The question is do we want to spend billions or trillions of dollars to remake our cities in the image of “How can this car get around most efficiently?” rather than “How can this person get around safely, reliably, and with dignity.”
The answer is to pour our resources into a system that favours mode choice and emphasizes shared, carbon-neutral and shared, carbon-neutral options. Bikes, buses, trains, walking(!). How can AI help us achieve this goal?
Sam: This is related to the last question. If we do decide to sensor everything or dive deep into data mining, there’s a lot of personal safety and autonomy we’re giving up. Even with the most stringent data privacy controls in place, we’re exposing ourselves to that risk and we must be clear about whatever we’re willing to accept it individually and as a society.
There’s also the ethics of empowering an AI to make trolley-problem choices: if there’s an imminent incident where a car will crash into Group A should the software be programmed to avoid Group A, given it will then hit Group B? Which is acceptable? Who says?
MIT has had a program called the Moral Machine up and running for years. It allows any user to see two choices about which group of people are vulnerable to a car that will hit them. The program describes the physical and personal attributes of a certain group—how many there are, age, perceived “value” to society—then asks the user to make a choice: continue and let the car hit Group A or choose to divert the car to Group B. It says a lot about you as a god player, but here’s the larger application. How do we program an algorithm to make this choice when we can’t even do it? Who is responsible for the outcome?
Sam: I don’t think AI-powered urban tools will adapt seamlessly to anything. It’s an unnatural harnessing of information that our ancestors could have dreamed of, but would have called magic—right? Anything sufficiently advanced technologically is practically indecipherable from the arcane. But it’s happening anyway and at a relatively breakneck pace.
I think it is about making sure that we don’t lose our humanity in the process of tech roll-out. We still have choices to make about how we, collectively, want the tech to interact with our lives and we have to make sure that we’re in control to the best of our ability what we want and that the opposite is not true. AI-driven-urban-tech is not inevitable, but if we don’t make sure that it’s not, then we’re going to give up our control to actors that don’t necessarily see cities as a place to live, but as a resource to mine.
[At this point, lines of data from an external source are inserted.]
Computed values

compound, space group, method, real relative permittivity (n² − k²) at 633 nm, imaginary part of the relative permittivity at 633 nm
TiFeNiGa, "F4̄3m, No. 216", r²SCAN, 7.6, 20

DFT results

When FeCoPt2 (No. 123) is calculated with r2SCAN, the largest atomic magnetic moment is 3.37 Bohr magnetons, the μ0M is 1.27 T, the magnitude of the spin polarisation of the Fermi-level density of states is 34 % and the energy by which FM order is favored over the best competing order is 22 meV per magnetic atom.

We ran r2SCAN on Ta2NbRe2 (No. 139) and found that its volume is 16.5 A^3/atom.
Simulation summary

## γ-titanium aluminide in #123
r2SCAN results
calculated electronic band gap: 0.00 eV
observed: TiAl (phase not stated): band gap 0 eV (metallic, no gap)

## Hf5Zr4 in P63/mcm
r2SCAN results
G: 61 GPa
Young modulus: 154 GPa

## GaAs0.3125Sb0.6875/In0.25Al0.75As heterojunction, (001) orientation, at the in-plane lattice constant of In0.25Al0.75As
HSE06 + spin-orbit coupling results
conduction band lineup (In0.25Al0.75As measured from GaAs0.3125Sb0.6875): 0.0815 eV
valence band lineup (GaAs0.3125Sb0.6875 measured from In0.25Al0.75As): 1.13 eV
calculated band gap Eg of GaAs0.3125Sb0.6875: 0.720 eV
calculated band gap Eg of In0.25Al0.75As: 1.93 eV

## fcc Au(111)/hexagonal NbSe2(0001) interface
r2SCAN+rVV10 results
work of separation: 0.959 J/m²
minimum interfacial distance: 2.63 angstrom
Φ(Au) − Φ(NbSe2): -0.535 eV

## β-Mo2N(001)/rock-salt MgO(100) interface
r2SCAN+rVV10 results
minimum interfacial distance: 2.10 angstrom
interfacial dipole energy: 2.41 eV

## Cr5ZnS6 in #162, (11-21) surface
r2SCAN results
γ_surf: 0.56 J/m²

## ErSi/BAs(110) contact
r2SCAN with HSE06 band edges results
remark: this method failed a lab check: a barrier's change between two contacts on one III–V crystal; this method failed a lab check: a barrier's change between two nitrides or other such compounds on Si or Ge; 4f levels left out
Ec − EF at the interface: 1.45 eV
EF − Ev at the interface: 0.314 eV

## MgPd11P2 in P4/mmm
r2SCAN results
crystallographic density Dx: 9.93 g/cm³
ΔE vs. competing phases: 12 meV atom⁻¹
atomisation energy per atom: 4.29 eV atom⁻¹
density of states at the Fermi energy: 0.39 per eV per atom

## OsRe5Ti14ScB18 in #6
r2SCAN results
E_f: -0.91 eV atom⁻¹

## δ-Ni2Si(001)/α-B6O(01-12) interface
r2SCAN+rVV10 results
remark: this method failed a lab check: work of separation
work of separation: 3.15 J/m²

## face-centered cubic Ag(110)/orthorhombic AlGaN2(100) [wurtzite (11-20)] interface, coincidence cell 3
r2SCAN+rVV10 results
minimum interfacial distance: 2.23 angstrom
interfacial dipole energy: -0.403 eV

## trirutile ZnSb2O6(100)/cubic PbTe(100) interface
r2SCAN+rVV10 results
work of separation: 0.724 J/m²
minimum interfacial distance: 2.37 angstrom
interfacial dipole energy: 1.50 eV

I think it’s good that it’s hard to dump and run AI into our communities. It should be a thoughtful, challenging decision to make this choice for ourselves, let alone other people. A slow drip is the best course of action, even though the flip side is that there are imminent, deadly problems happening at an increasingly frightening pace—safety, climate, and privacy. What we have to figure out is how to balance our very own trolley problem.
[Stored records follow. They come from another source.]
## cubic La₃Au₃Bi₄ in I4̄3d, under an applied pressure of 1 GPa
HSE06 results
cell volume per atom: 27.4 Å3/atom

## TiFe2Ga in Fm-3m
LDA (VWN) results
total magnetic moment per atom: 0.22 μ_B/atom

## EuHg2 in P6/mmm
PBEsol results
longitudinal acoustic velocity (polycrystalline average): 2.452 km s⁻¹
transverse acoustic velocity vT in polycrystalline form: 1.280 km s⁻¹
elastic Debye temperature θD: 146.0 K

## cubic TiMn₂Ga in Fm3̄m
r²SCAN-L results
remark: doubtful
total magnetic moment per atom: 0.75 μ_B/atom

At the EAM (force field) level, Fe₂Co₃Ni in #156 (ε_biax = +3% in the (112̄0) plane) shows a V/N of 11.7 Å³ per atom.
At the PBEsol level, Hf₂Ta in #156 shows a V/N of 20.2 Å³ per atom.
At the PBEsol level, Zr₂Ni in #140 shows a V/N of 17.7 Å³ per atom. Measurements on it find a volume of 18.32 Å³/atom (diffraction).
At the PBE level, IrCo₂NiSi₈ in #160 shows a V/N of 13.6 Å³ per atom.
At the PET-OMat-S (machine-learned potential) level, 6H-SiC in P63mc (-1.5% uniaxial strain along [0001]) shows a V/N of 10.4 Å³ per atom. In experiments on unstrained SiC (6-layer polytype, P63mc), the volume is 10.36 Å³/atom (diffraction).
According to rev-vdW-DF2, ordered GeTe₀.₅Se₀.₅ in #26 has a V/N of 26.7 Å³ per atom.
At the PBE level, ordered Ta₀.₅Nb₀.₅P in #44 shows a V/N of 15.9 Å³ per atom.
At the WC level, cubic SrTiO3 in Pm-3m (-3% biaxial strain in the (001) plane) shows a V/N of 11.4 Å³ per atom. In the lab, unstrained SrTiO3 (Pm-3m) shows a volume of 11.85 Å³/atom (diffraction).
According to LDA, ordered CdS₀.₅Te₀.₅ in #156 has a V/N of 28.4 Å³ per atom.
According to MACE-MPA-0 (machine-learned potential), Ru₂PtCuAl₂ in #115 has a V/N of 16.8 Å³ per atom.
At the MACE-MPA-0 (machine-learned potential) level, ordered YSc₀.₅In₀.₅N₂ in #119 (ε_biax = +4.5% in the (001) plane) shows a V/N of 14.4 Å³ per atom.
According to PBE, MnP-type vanadium arsenide (ε_biax = +3% in the (010) plane) has a V/N of 15.8 Å³ per atom.
At the GFN1-xTB (tight binding) level, LiAg7 in Fm-3m shows a V/N of 18.4 Å³ per atom.
At the PBEsol level, HfWC2 in R-3m shows a V/N of 11.1 Å³ per atom.
According to PBE, Ba₃Ti₂SnO₉ in #65 (ε_biax = -2% in the (001) plane) has a V/N of 13.2 Å³ per atom.
At the PBEsol level, alpha-sodium aluminate in #166 (uniaxial strain ε = +0.5% along [11̄00]) shows a V/N of 9.5 Å³ per atom.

Al interstitial within a freestanding 2H-WSe$_2$ monolayer / hybrid DFT (HSE06) (remark: the same atoms are lower as another defect; such sites, shapes and spins missed their lab check) / distance from the Al atom to its nearest neighbour, Se (charge +1): 2.34 Å / Bader charge of the Al atom (charge +1): 2.07 e / net spin moment (charge 0): 1 μB / distance from the Al atom to its nearest neighbour, Se (charge 0): 2.34 Å / Bader charge of the Al atom (charge 0): 2.06 e / net spin moment (charge -1): 0.0 μB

Sam: I think we have to make sure we understand the words “community” and “city” here. I’ve been relatively flip about the shorthand so far, but what makes “community” or “city” or “public” challenging is that they’re both the sum of their parts and also their individual parts separately; cities are both economic engines and products of them; there are many intersecting publics. They’re all waves and particles and it’s often hard to distinguish between them, especially when we’re talking about innovation that affects more than just the individual. Add in, as you said, culture/heritage differences, and then there’s another variable we have to account for.
This is why it’s essential that we build modular tech that can adapt to local conditions. Context-sensitive solutions are borne from practical design and making sure we’re asking the right questions to the right people, constantly, and we must be willing to drop what we’re doing at great expense if the pathway is one to destruction.
I don’t envy the decision-makers here, but I do want to help advise them.